The OED entry offers interesting reading (who knew that “job” could mean excrement?). Along with the typical association of work-for-pay, most of the definitions are vaguely negative and imply some form of obligation.

We can dismiss parenting as a work-for-pay job. And while parents often feel shat upon, clearly that is not what we mean when we say “Parenting is the most important job you’ll ever have.” The way some people parent borders on criminal, but parenting, I think we can agree, is not a crime. So we are left with parenting as a difficult task or responsibility or duty or obligation.

I worry that such connotations debase and mischaracterize parenting. To be sure, it is frequently difficult but it is not a task. Taking out the garbage is a task. Wiping up vomit is a task. Walking the dog is a task. Do you love and care for your children only out a sense of duty, some obligation, some responsibility? If so, I encourage you to tell your child tonight, as you put her or him to bed, “I love you out of a sense of duty.

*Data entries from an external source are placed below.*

Relaxed structures: F-43m CdS(110) on Ia-3d Y3Al5O12(110)

4 cells of CdS(110) on 1 of Y3Al5O12(110), with [1-1-1] along [1-1-1]; the film is strained by +2.2% and +2.2% in the plane and −2.2% along its normal. The learned potential PET-MAD placed the film on the substrate, for up to three pairs of terminations. DFT then relaxed up to 6 Å on each side of the interface, with the rest of the substrate held and the rest of the film rigid, and the same atoms of each slab alone.

The interface (50 Al, 44 Cd, 120 O, 44 S and 30 Y atoms), relaxed in r2SCAN+rVV10:
288
Lattice="10.3752 0 0 -3.4584 9.7819 0 0 0 56" pbc="T T F"
O 2.892 2.296 6.773
O 6.025 1.923 6.872
Y 6.268 4.743 7.127
Al 4.393 2.214 7.539
O -0.396 4.885 7.482
Y 1.126 3.179 7.641
O 2.365 5.058 7.55
O 9.148 1.067 7.768
Al 7.525 1.707 7.861
O 2.607 8.514 7.88
Y 0.945 6.583 7.967
O 4.731 6.338 8.109
O 7.456 6.003 8.22
Al 4.174 7.964 8.175
O 7.617 3.453 8.311
O 4.798 3.785 8.301
O 0.262 8.615 8.845
O 1.243 1.221 8.855
Al -1.569 4.86 8.905
Al 3.474 4.933 8.98
Al 10.16 0.236 9.06
Al 1.756 9.605 9.1
O 5.304 8.722 9.23
O 6.725 1.007 9.322
O 4.188 1.4 9.329
O 2.338 3.563 9.667
O -0.522 6.25 9.73
O 2.372 6.262 9.836
Al 2.487 1.818 9.891
O -0.543 3.616 9.859
O -2.572 8.49 9.923
Y 6.206 6.728 9.966
Al -0.863 7.964 9.995
Y 6.189 3.144 10.126
O 4.669 4.9 10.539
O 7.504 4.935 10.568
O 9.819 0.797 10.774
O 2.14 9.021 10.79
Al 9.49 2.49 11.135
Y 0.882 4.869 11.077
Y 7.756 0.021 11.209
Al 2.604 7.348 11.184
O 2.281 1.379 11.618
O 7.802 2.295 11.606
O 4.287 7.559 11.589
O -0.493 8.421 11.708
Y -2.606 9.163 12.138
Y 4.281 0.581 12.217
O 5.27 2.787 12.186
Al 4.314 4.298 12.154
Al 7.79 5.514 12.19
O 6.797 6.979 12.216
O 0.138 3.12 12.415
O 1.591 6.662 12.415
O 2.621 3.998 12.558
O -0.892 5.784 12.558
O 6.45 0.593 13.079
O 5.654 9.189 13.079
Al 1.729 2.446 13.247
Al 6.917 2.446 13.247
Al 0 7.336 13.247
Al 5.188 7.336 13.247
O 7.383 4.298 13.415
O 4.721 5.483 13.415
O 0.837 0.893 13.936
O 0.892 8.889 13.936
O 3.321 1.771 14.079
O -1.592 8.011 14.079
O 8.508 2.062 14.247
O 3.596 7.72 14.247
Al 9.511 0.611 14.306
Y -0.865 4.28 14.306
Y 2.594 5.502 14.306
Al 2.594 9.171 14.306
O 1.263 3.517 14.768
O 0.467 6.264 14.768
O 6.025 2.625 14.935
O 6.08 7.157 14.935
Y 2.594 0 15.365
Al 4.323 2.446 15.365
Y 6.052 4.891 15.365
Al -2.594 7.336 15.365
O 3.925 4.11 15.794
O 8.18 5.672 15.794
O 9.209 0.083 15.962
O 2.895 9.699 15.962
Y 7.781 1.834 16.424
Al 0.865 3.057 16.424
Al 0.865 6.725 16.424
Y 4.323 7.948 16.424
O -0.837 3.518 16.483
O 2.567 6.264 16.483
O 4.021 1.276 16.651
O -2.292 8.506 16.651
O 1.166 1.358 16.794
O 0.563 8.424 16.794
O 7.054 3.833 17.314
O 5.05 5.949 17.314
Al 0 0 17.482
Al 5.188 0 17.482
Al -1.729 4.891 17.482
Al 3.458 4.891 17.482
O 1.867 3.833 17.65
O -0.138 5.949 17.65
O 6.354 1.358 18.171
O 5.751 8.424 18.171
O 9.209 1.276 18.314
O 2.895 8.506 18.314
Y 2.594 1.834 18.541
Al 6.052 3.057 18.541
O 4.35 3.518 18.482
O 7.754 6.264 18.482
Al 6.052 6.725 18.541
Y -0.865 7.948 18.541
O 4.021 0.083 19.003
O -2.292 9.699 19.003
O -1.263 4.11 19.171
O 2.992 5.672 19.171
Y 7.781 0 19.6
Al -0.865 2.446 19.6
Y 0.865 4.891 19.6
Al 2.594 7.336 19.6
O 0.837 2.625 20.029
O 0.892 7.157 20.029
O 6.45 3.517 20.197
O 5.654 6.264 20.197
Al 4.323 0.611 20.659
O 3.321 2.062 20.718
Y 4.323 4.28 20.659
Y 7.781 5.502 20.659
O -1.592 7.72 20.718
Al -2.594 9.171 20.659
O 8.508 1.771 20.886
O 3.596 8.011 20.886
O 6.025 0.893 21.029
O 6.08 8.889 21.029
O 2.196 4.298 21.55
O -0.467 5.483 21.55
Al 1.729 2.446 21.718
Al 6.917 2.446 21.718
Al 0 7.336 21.718
Al 5.188 7.336 21.718
O 1.263 0.593 21.886
O 0.467 9.189 21.886
O 7.818 4 22.418
O 4.297 5.786 22.395
O 5.318 3.127 22.519
O 6.779 6.669 22.532
O 0.134 2.823 22.739
Y 9.509 0.619 22.789
Al -0.847 4.29 22.799
Al 2.591 5.505 22.773
O 1.605 6.967 22.756
Y 2.596 9.146 22.758
O 7.373 1.365 23.244
O 4.71 8.412 23.267
O 2.607 2.256 23.395
O -0.89 7.548 23.41
Y 2.562 0.009 23.786
Al 4.298 2.484 23.798
Y 6.058 4.88 23.806
Al -2.587 7.342 23.803
O 4.693 0.81 24.206
O -2.99 8.988 24.309
O -0.527 4.846 24.444
O 2.319 4.917 24.397
Al 7.784 1.802 24.904
Al 4.302 7.956 24.932
O 9.485 1.337 24.96
Y 0.894 3.065 24.951
Y 0.987 6.679 25.037
O 2.602 8.455 25.009
O 4.663 3.608 25.087
O 7.522 6.149 25.072
O 4.656 6.254 25.217
O 7.473 3.495 25.27
Al 5.149 0.127 25.811
O 1.644 1.004 25.849
O 0.185 8.792 25.887
Al -1.689 4.889 25.955
Al 3.465 4.868 25.981
Al 0.017 0.036 26.056
O 6.776 0.964 26.116
O 5.282 8.694 26.213
O 2.41 3.437 26.607
O -0.519 3.641 26.701
O 2.285 6.081 26.713
O -0.633 6.336 26.723
Al -1.038 7.995 26.797
Y 6.143 6.617 26.875
O 4.421 1.35 27.028
Y 6.067 3.115 27.016
O -2.648 8.406 27.028
Al 2.697 1.778 27.055
O 4.692 4.788 27.417
O 7.5 4.958 27.42
O 9.825 0.951 27.616
Y 7.902 0.038 27.995
Al 9.316 2.6 27.984
Cd 1.085 4.952 28.015
O 7.624 2.209 28.365
S 2.126 8.621 28.975
S 2.238 1.72 29.264
Cd 8.194 5.767 29.331
Cd 4.608 1.02 29.503
Cd 4.24 4.918 29.515
S 5.791 7.075 29.472
S -0.455 3.919 29.77
Cd 0.771 0.375 30.77
S 5.376 3.03 30.838
S -1.598 7.78 30.834
S 8.623 0.426 30.911
Cd 3.833 7.606 30.874
Cd 7.887 2.834 31.041
S 2.175 5.582 30.956
Cd 0.83 7.767 31.096
S 1.654 1.872 32.858
Cd 4.185 2.064 32.942
Cd 0.904 4.326 32.88
S 1.677 9.376 32.933
S 8.67 4.417 32.98
Cd 7.72 6.817 32.982
S 5.187 6.96 33.058
Cd 4.23 9.322 33.16
Cd 0.792 0.783 34.988
S 8.603 0.827 34.987
Cd 7.709 3.229 34.988
S 5.145 3.273 34.987
S 1.687 5.718 34.987
Cd 4.25 5.674 34.988
Cd 0.792 8.12 34.988
S -1.772 8.164 34.987
S 1.687 2.05 37.013
Cd 4.25 2.006 37.014
Cd 0.792 4.451 37.014
S 8.603 4.495 37.013
S 5.145 6.941 37.013
Cd 7.709 6.897 37.014
Cd 4.25 9.342 37.014
S 1.687 9.386 37.013
Cd 0.792 0.783 39.04
S 8.603 0.827 39.039
Cd 7.709 3.229 39.04
S 5.145 3.273 39.039
S 1.687 5.718 39.039
Cd 4.25 5.674 39.04
Cd 0.792 8.12 39.04
S -1.772 8.164 39.039
S 1.687 2.05 41.065
Cd 4.25 2.006 41.066
Cd 0.792 4.451 41.066
S 8.603 4.495 41.065
S 5.145 6.941 41.065
Cd 7.709 6.897 41.066
Cd 4.25 9.342 41.066
S 1.687 9.386 41.065
Cd 0.792 0.783 43.092
S 8.603 0.827 43.091
Cd 7.709 3.229 43.092
S 5.145 3.273 43.091
S 1.687 5.718 43.091
Cd 4.25 5.674 43.092
Cd 0.792 8.12 43.092
S -1.772 8.164 43.091
S 1.668 2.015 45.144
Cd 4.23 1.969 45.057
Cd 0.772 4.414 45.057
S 8.585 4.46 45.144
S 5.126 6.906 45.144
Cd 7.688 6.86 45.057
Cd 4.23 9.305 45.057
S 1.668 9.351 45.144
S 8.589 0.797 47.099
S 5.13 3.243 47.099
S 1.672 5.688 47.099
S -1.787 8.134 47.099
Cd 0.769 0.744 47.236
Cd 7.685 3.189 47.236
Cd 4.227 5.635 47.236
Cd 0.769 8.08 47.236
Cd 3.997 1.634 48.648
Cd 0.539 4.08 48.648
Cd 7.456 6.525 48.648
Cd 3.997 8.971 48.648
S 1.626 1.949 49.264
S 8.543 4.394 49.264
S 5.085 6.84 49.264
S 1.626 9.285 49.264

The strained slab of F-43m CdS(110) alone (44 Cd and 44 S atoms), relaxed in r2SCAN+rVV10:
88
Lattice="10.3752 0 0 -3.4584 9.7819 0 0 0 33.6" pbc="T T F"
S 1.614 1.973 6.579
S 8.531 4.418 6.577
S 5.072 6.864 6.577
S 1.614 9.31 6.577
Cd 3.983 1.657 7.192
Cd 0.525 4.101 7.192
Cd 7.442 6.547 7.192
Cd 3.983 8.993 7.192
Cd 0.757 0.763 8.607
Cd 7.674 3.209 8.607
Cd 4.215 5.655 8.607
Cd 0.757 8.1 8.607
S 8.576 0.818 8.743
S 5.118 3.263 8.743
S 1.66 5.708 8.743
S -1.799 8.154 8.743
S 1.659 2.033 10.698
S 8.576 4.478 10.699
S 5.118 6.924 10.698
S 1.66 9.369 10.698
Cd 4.22 1.984 10.781
Cd 0.761 4.43 10.781
Cd 7.678 6.875 10.781
Cd 4.22 9.321 10.781
Cd 0.79 0.795 12.747
S 8.602 0.839 12.746
Cd 7.707 3.24 12.747
S 5.144 3.284 12.746
S 1.685 5.73 12.746
Cd 4.249 5.686 12.747
Cd 0.79 8.131 12.747
S -1.773 8.175 12.746
Cd 4.249 2.018 14.773
S 1.685 2.062 14.772
Cd 0.79 4.463 14.773
S 8.602 4.507 14.772
Cd 7.707 6.909 14.773
S 5.144 6.953 14.772
S 1.685 9.398 14.772
Cd 4.249 9.354 14.773
Cd 0.79 0.795 16.799
S 8.602 0.839 16.798
Cd 7.707 3.24 16.799
S 5.144 3.284 16.798
S 1.685 5.73 16.798
Cd 4.249 5.686 16.799
Cd 0.79 8.131 16.799
S -1.773 8.175 16.798
Cd 4.249 2.018 18.825
S 1.685 2.062 18.824
Cd 0.79 4.463 18.825
S 8.602 4.507 18.824
Cd 7.707 6.909 18.825
S 5.144 6.953 18.824
S 1.685 9.398 18.824
Cd 4.249 9.354 18.825
S 8.602 0.839 20.85
S 5.144 3.284 20.85
S 1.685 5.73 20.85
S -1.773 8.175 20.85
Cd 0.79 0.795 20.851
Cd 7.707 3.24 20.851
Cd 4.249 5.686 20.851
Cd 0.79 8.131 20.851
Cd 4.229 1.981 22.816
Cd 0.77 4.426 22.816
Cd 7.687 6.872 22.816
Cd 4.229 9.317 22.816
S 1.667 2.027 22.902
S 8.583 4.472 22.902
S 5.125 6.918 22.902
S 1.667 9.363 22.902
S 8.587 0.809 24.858
S 5.129 3.255 24.858
S 1.67 5.7 24.858
S -1.788 8.146 24.858
Cd 0.767 0.755 24.995
Cd 7.684 3.201 24.995
Cd 4.226 5.646 24.995
Cd 0.767 8.092 24.995
Cd 3.996 1.646 26.407
Cd 0.537 4.092 26.407
Cd 7.454 6.537 26.407
Cd 3.996 8.982 26.407
S 1.625 1.961 27.023
S 8.542 4.406 27.023
S 5.083 6.852 27.023
S 1.625 9.297 27.023
Si 9.444 3.98 8.027
O 5.941 2.668 8.148
O 7.549 7.546 8.092
O 5.076 8.57 8.086
O 2.237 0.405 8.21
O 6.488 5.182 8.481
O 9.145 0.083 8.704
O 11.695 0.874 8.784
O 9.067 5.368 8.81
O 3.884 10.753 8.875
O 9.703 2.679 8.951
Si 7.654 6.183 8.968
Si 7.948 10.878 9
Si 3.326 0.06 9.346
Si 10.2 1.178 9.301
Si 4.285 9.267 9.312
O 8.806 9.659 9.647
O 2.968 8.441 9.835
O 6.863 11.426 10.101
O 5.329 9.28 10.562
O 2.308 11.819 10.685
Si 3.023 4.291 9.322
O 3.052 5.887 9.45
O 4.475 1.16 9.661
Si 5.365 2.512 9.665
O 4.38 3.737 9.996
O 1.802 3.576 10.114
O 7.347 6.416 10.547
Si 2.857 7.016 10.554
O 6.536 2.641 10.789
O 10.372 1.104 10.899
O 1.394 6.773 11.209
Si 9.159 9.481 11.226
O 11.746 3.283 11.549
O 10.636 10.037 11.485
Si 1.313 3.305 11.636
O 4.115 7.045 11.591
O 9.063 3.206 11.74
O 9.005 7.968 11.735
Si 7.094 11.52 11.711
Si 10.463 2.377 11.901
Si 4.974 8.399 11.922
O 8.006 0.88 11.966
Si 7.637 2.448 11.962
Si 7.688 7.054 11.997
Si 1.98 0.285 12.121
O 8.117 10.348 12.116
O 1.958 1.917 12.203
O 0.294 11.812 12.319
O 6.403 7.938 12.514
O 1.745 4.571 12.58
Si 1.167 6.098 12.666
Si 11.419 10.584 12.779
O 5.852 11.467 12.758
O 4.036 9.276 12.904
O 8.014 6.015 13.185
O 11.703 6.065 13.242
H 4.884 4.312 13.34
O 0.225 9.319 13.293
O 2.693 11.598 13.251
O 10.701 1.848 13.404
O 7.158 2.76 13.475
O 1.923 7.166 13.65
H 3.695 5.522 13.874
O 10.414 11.216 13.898
Si 3.322 10.281 13.96
C 4.637 5.035 14.13
H 5.413 5.806 14.118
Si 1.101 8.421 14.317
Si 10.293 0.687 14.444
Si 5.866 11.424 14.416
O 8.702 0.8 14.691
H 7.894 10.508 14.691
Si 7.469 1.873 14.822
H 3.828 2.544 14.75
Si 8.317 6.336 14.78
O 2.229 9.461 14.85
Si 11.445 6.237 14.867
H 7.328 8.419 14.921
O 6.976 10.365 14.945
O 4.461 10.843 14.946
O 6.204 0.873 15.023
O 9.883 6.075 15.109
O 8.139 7.919 15.063
H 2.584 3.703 15.26
O 0.045 7.687 15.315
N 4.558 4.398 15.433
C 3.59 3.327 15.485
H 11.919 4.232 15.747
O 0.23 5.122 15.699
O 7.466 5.36 15.721
O 11.169 1.016 15.766
H 3.524 7.107 15.78
H 7.808 3.811 15.886
H 4.506 8.59 15.892
O 7.761 2.833 16.061
C 4.135 7.718 16.444
H 3.576 2.876 16.477
H 11.017 0.514 16.567
Ti 5.759 5.175 16.643
N 5.233 6.946 16.965
H 3.491 8.101 17.248
H 6.532 8.591 17.238
H 5.765 2.371 17.388
C 6.138 7.726 17.787
H 6.996 7.123 18.106
N 5.655 4.265 18.31
C 5.712 2.816 18.38
H 5.636 8.098 18.691
H 4.815 2.426 18.882
H 6.589 2.473 18.944
C 5.466 4.842 19.624
H 5.388 5.926 19.569
H 4.546 4.46 20.088
H 6.299 4.587 20.296

Si 3.844 1.922 6.968
Si 7.687 1.922 6.968
Si 11.531 1.922 6.968
Si 0 5.766 6.968
Si 3.844 5.766 6.968
Si 7.687 5.766 6.968
Si 11.531 5.766 6.968
Si 0 9.609 6.968
Si 3.844 9.609 6.968
Si 7.687 9.609 6.968
Si 11.531 9.609 6.968
Si 0 13.453 6.968
Si 3.844 13.453 6.968
Si 7.687 13.453 6.968
Si 11.531 13.453 6.968
Si 0 0 8.327
Si 3.844 0 8.327
Si 7.687 0 8.327
Si 11.531 0 8.327
Si 0 3.844 8.327
Si 3.844 3.844 8.327
Si 7.687 3.844 8.327
Si 11.531 3.844 8.327
Si 0 7.687 8.327
Si 3.844 7.687 8.327
Si 7.687 7.687 8.327
Si 11.531 7.687 8.327
Si 0 11.531 8.327
Si 3.844 11.531 8.327
Si 7.687 11.531 8.327
Si 11.531 11.531 8.327
Si 1.922 0 9.68
Si 5.766 0 9.688
Si 9.609 0 9.68
Si 13.453 0 9.688
Si 1.922 3.844 9.68
Si 5.766 3.844 9.688
Si 9.609 3.844 9.68
Si 13.453 3.844 9.688
Si 1.922 7.687 9.68
Si 5.766 7.687 9.688
Si 9.609 7.687 9.68
Si 13.453 7.687 9.688
Si 1.922 11.531 9.68
Si 5.766 11.531 9.688
Si 9.609 11.531 9.68
Si 13.453 11.531 9.688
Si 1.922 1.922 11.035
Si 9.609 1.922 11.035
Si 1.922 5.766 11.035
Si 9.609 5.766 11.035
Si 1.922 9.609 11.035
Si 9.609 9.609 11.035
Si 1.922 13.453 11.035
Si 5.766 13.453 11.05
Si 9.609 13.453 11.035
Si 13.453 13.453 11.049
Si 5.766 1.922 11.05
Si 13.453 1.922 11.05
Si 5.766 5.766 11.05
Si 13.453 5.765 11.05
Si 5.766 9.609 11.05
Si 13.453 9.609 11.05
Si 0.009 1.922 12.402
Si 3.835 1.922 12.401
Si 7.696 1.922 12.401
Si 11.522 1.922 12.401
Si 0.009 5.766 12.401
Si 3.835 5.766 12.401
Si 7.696 5.766 12.401
Si 11.522 5.766 12.401
Si 0.009 9.609 12.402
Si 3.835 9.609 12.401
Si 7.696 9.609 12.402
Si 11.522 9.609 12.401
Si 0.009 13.453 12.4
Si 3.835 13.453 12.401
Si 7.696 13.453 12.401
Si 11.523 13.453 12.4
Si 0.013 -0.001 13.76
Si 3.829 0 13.76
Si 7.7 0 13.76
Si 11.517 0 13.76
Si 0.015 3.844 13.76
Rh 0.037 0.025 9.141
O 2.388 4.25 9.065
Fe 6.597 6.543 9.105
O 8.644 6.724 9.08
O 6.781 8.594 9.091
O 0.228 2.079 9.228
Fe 2.225 2.238 9.234
Rh 4.418 4.414 9.179
O 2.105 0.216 9.264
O 6.472 4.55 9.325
O 4.586 6.475 9.313
Cd 5.478 1.139 10.248
Cd 1.178 5.525 10.299
O 0.243 0.219 11.153
O 2.13 2.103 11.228
Fe 6.572 4.367 11.32
O 4.549 4.548 11.255
O 6.474 6.421 11.256
Fe 4.46 6.529 11.303
Fe 2.243 0.093 11.399
Fe 0.1 2.236 11.413
O 6.777 2.338 11.412
O 8.64 4.194 11.37
O 2.458 6.8 11.424
O 4.344 8.587 11.521
Cd 7.596 7.947 12.274
Cd 3.243 3.357 12.687
O 8.543 2.468 13.348
O 6.635 4.252 13.334
Fe 6.591 2.173 13.376
Rh 8.676 4.533 13.366
Fe 2.316 6.659 13.378
O 2.376 8.609 13.352
Rh 4.391 0.101 13.464
O 1.924 4.833 13.503
O 4.311 6.742 13.457
O 4.659 2.061 13.603
O 6.387 0.221 13.731
O 0.035 6.535 13.667
Cd 6.155 6.161 14.298
O 8.295 6.006 14.931

A (01-12) slab with O added as an adsorbate (8 Cd, 12 Fe, 33 O and 4 Rh atoms, net moment 2 μB), relaxed in r2SCAN+U with the first 15 atoms held:
57
Lattice="8.7559 0 0 0.0458 8.7558 0 0 0 23.1045" pbc="T T F"
Cd 1.056 1.206 6.496
O 6.469 1.937 6.848
O 4.565 0.305 6.917
O 0.324 4.551 6.893
O 1.972 6.437 6.861
O 2.49 2.489 6.961
Fe 4.586 2.276 7.107
O 4.274 4.235 7.143
Fe 2.311 4.557 7.114
Fe 8.769 6.437 7.104
O 8.586 8.545 7.056
Fe 6.489 8.722 7.119
O 6.817 6.767 7.167
Cd 7.64 3.356 7.924
Cd 3.368 7.644 7.917
O 4.254 2.374 9.049
Rh 0.045 0.038 9.128
O 2.395 4.249 9.063
Fe 6.575 6.55 9.112
O 8.633 6.737 9.083
O 6.786 8.596 9.091
O 2.11 0.223 9.248
O 0.243 2.103 9.221
Fe 2.253 2.235 9.224
Rh 4.425 4.411 9.184
O 6.485 4.557 9.334
O 4.573 6.469 9.327
Cd 5.465 1.096 10.286
Cd 1.153 5.502 10.271
O 0.283 0.258 11.118
O 2.139 2.123 11.214
Fe 6.518 4.353 11.332
O 4.532 4.547 11.264
O 6.434 6.4 11.303
Fe 4.4 6.559 11.334
Fe 2.281 0.097 11.386
Fe 0.111 2.245 11.369
O 6.798 2.351 11.371
O 2.379 6.781 11.439
O 8.592 4.268 11.469
O 4.305 8.586 11.51
Cd 7.838 7.789 12.225
Cd 3.298 3.313 12.7
Fe 6.633 2.061 13.324
O 8.583 2.325 13.304
O 6.702 4.174 13.394
Rh 8.776 4.382 13.417

Relaxed crystal structures

NiAlF6 (P4/mmm), relaxed in r2SCAN+U:
{"group": "P4/mmm", "cell": {"a": 3.657, "c": 7.31}, "sites": [["Ni", "1a", 0, 0, 0], ["Al", "1b", 0, 0, 0.5], ["F", "2f", 0, 0.5, 0], ["F", "2e", 0, 0.5, 0.5], ["F", "2g", 0, 0, 0.2547]]}

NiTeF6 (R-3), relaxed in r2SCAN+U:
{"group": "R-3", "cell": {"a": 5.208, "c": 14.279}, "sites": [["Ni", "3a", 0, 0, 0], ["Te", "3b", 0, 0, 0.5], ["F", "18f", -0.0085, 0.3602, 0.2513]]}

NiPoF6 (R-3), relaxed in r2SCAN+U:
{"group": "R-3", "cell": {"a": 5.245, "c": 14.506}, "sites": [["Ni", "3a", 0, 0, 0], ["Po", "3b", 0, 0, 0.5], ["F", "18f", -0.016, 0.3509, 0.2525]]}

NiPoF6 (I4/m), relaxed in r2SCAN+U:
{"group": "I4/m", "cell": {"a": 5.687, "c": 8.273}, "sites": [["Ni", "2a", 0, 0, 0], ["Po", "2b", 0, 0, 0.5], ["F", "4e", 0, 0, 0.2419], ["F", "8h", 0.1802, 0.3015, 0]]}

Relaxed structures: SnGeO4

In SnGeO4, every Sn atom was replaced by Si, Ti or Hf. Each began in the structure of SnGeO4, and the atoms and the lattice relaxed within its symmetry.

SnGeO4 (P21212), relaxed in r2SCAN:
{"group": "P2_12_12", "cell": {"a": 4.504, "b": 5.029, "c": 5.544}, "sites": [["Ge", "2b", 0, 0.5, 0.9151], ["O", "4c", 0.2205, 0.6578, 0.6536], ["O", "4c", 0.2448, 0.1788, 0.873], ["Sn", "2a", 0, 0, 0.5945]]}

SnGeO4 (P21212), relaxed in PBEsol:
{"group": "P2_12_12", "cell": {"a": 4.516, "b": 5.043, "c": 5.56}, "sites": [["Ge", "2b", 0, 0.5, 0.9159], ["O", "4c", 0.2215, 0.6587, 0.655], ["O", "4c", 0.2454, 0.18, 0.8713], ["Sn", "2a", 0, 0, 0.5937]]}

SiGeO4 (P21212), relaxed in r2SCAN:
{"group": "P2_12_12", "cell": {"a": 4.185, "b": 4.628, "c": 5.187}, "sites": [["Ge", "2b", 0, 0.5, 0.9024], ["O", "4c", 0.2258, 0.1627, 0.856], ["O", "4c", 0.2384, 0.6765, 0.6252], ["Si", "2a", 0, 0, 0.5927]]}

TiGeO4 (P21212), relaxed in r2SCAN:
{"group": "P2_12_12", "cell": {"a": 4.441, "b": 4.817, "c": 5.426}, "sites": [["Ge", "2b", 0, 0.5, 0.9197], ["O", "4c", 0.222, 0.6663, 0.6437], ["O", "4c", 0.237, 0.175, 0.8665], ["Ti", "2a", 0, 0, 0.5793]]}

TiGeO4 (P21212), relaxed in PBEsol:
{"group": "P2_12_12", "cell": {"a": 4.451, "b": 4.814, "c": 5.425}, "sites": [["Ge", "2b", 0, 0.5, 0.9213], ["O", "4c", 0.2218, 0.6682, 0.644], ["O", "4c", 0.237, 0.175, 0.8635], ["Ti", "2a", 0, 0, 0.5764]]}

HfGeO4 (P21212), relaxed in r2SCAN (doubtful: two programs disagree under PBEsol):
{"group": "P2_12_12", "cell": {"a": 4.623, "b": 5.025, "c": 5.519}, "sites": [["Ge", "2b", 0, 0.5, 0.9251], ["Hf", "2a", 0, 0, 0.5774], ["O", "4c", 0.2111, 0.6577, 0.6595], ["O", "4c", 0.2481, 0.1773, 0.8681]]}

HfGeO4 (P21212), relaxed in PBEsol (doubtful: two programs disagree under PBEsol):
{"group": "P2_12_12", "cell": {"a": 4.648, "b": 5.014, "c": 5.502}, "sites": [["Ge", "2b", 0, 0.5, 0.928], ["Hf", "2a", 0, 0, 0.5717], ["O", "4c", 0.2102, 0.6604, 0.6611], ["O", "4c", 0.2482, 0.1786, 0.8639]]}

TiGeO4 (P21212), held on the lattice of SnGeO4, relaxed in r2SCAN:
{"group": "P2_12_12", "cell": {"a": 4.504, "b": 5.029, "c": 5.544}, "sites": [["Ge", "2b", 0, 0.5, 0.914], ["O", "4c", 0.2177, 0.666, 0.6381], ["O", "4c", 0.2337, 0.1726, 0.871], ["Ti", "2a", 0, 0, 0.5874]]}

TiGeO4 (P21212), held on the lattice of SnGeO4, relaxed in PBEsol:
{"group": "P2_12_12", "cell": {"a": 4.516, "b": 5.043, "c": 5.56}, "sites": [["Ge", "2b", 0, 0.5, 0.9142], ["O", "4c", 0.2173, 0.6677, 0.6371], ["O", "4c", 0.233, 0.1723, 0.869], ["Ti", "2a", 0, 0, 0.5867]]}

Sweet dreams.” Or, if you prefer, “I have an obligation to love you. Sleep tight.” I worry because duties, obligations, and responsibilities are typically imposed by external authorities. Parenting should not be imposed from without.

To be sure, parenting is arduous, effortful, laborious, painful, tiring on good days and exhausting on most. It is also uncertain, risky, parlous, and costly. If you’re lucky and the stars align just right, parenting is easy and fun. If you’re lucky.

When we talk about parenting as a job we risk treating it like a job. We risk reducing it to a task, an obligation, a duty, a crime, to excrement. Parenting is not the most important job I’ll ever have because, well, I don’t consider it a job.

I parent because I love #1 and #2. Love is never a job.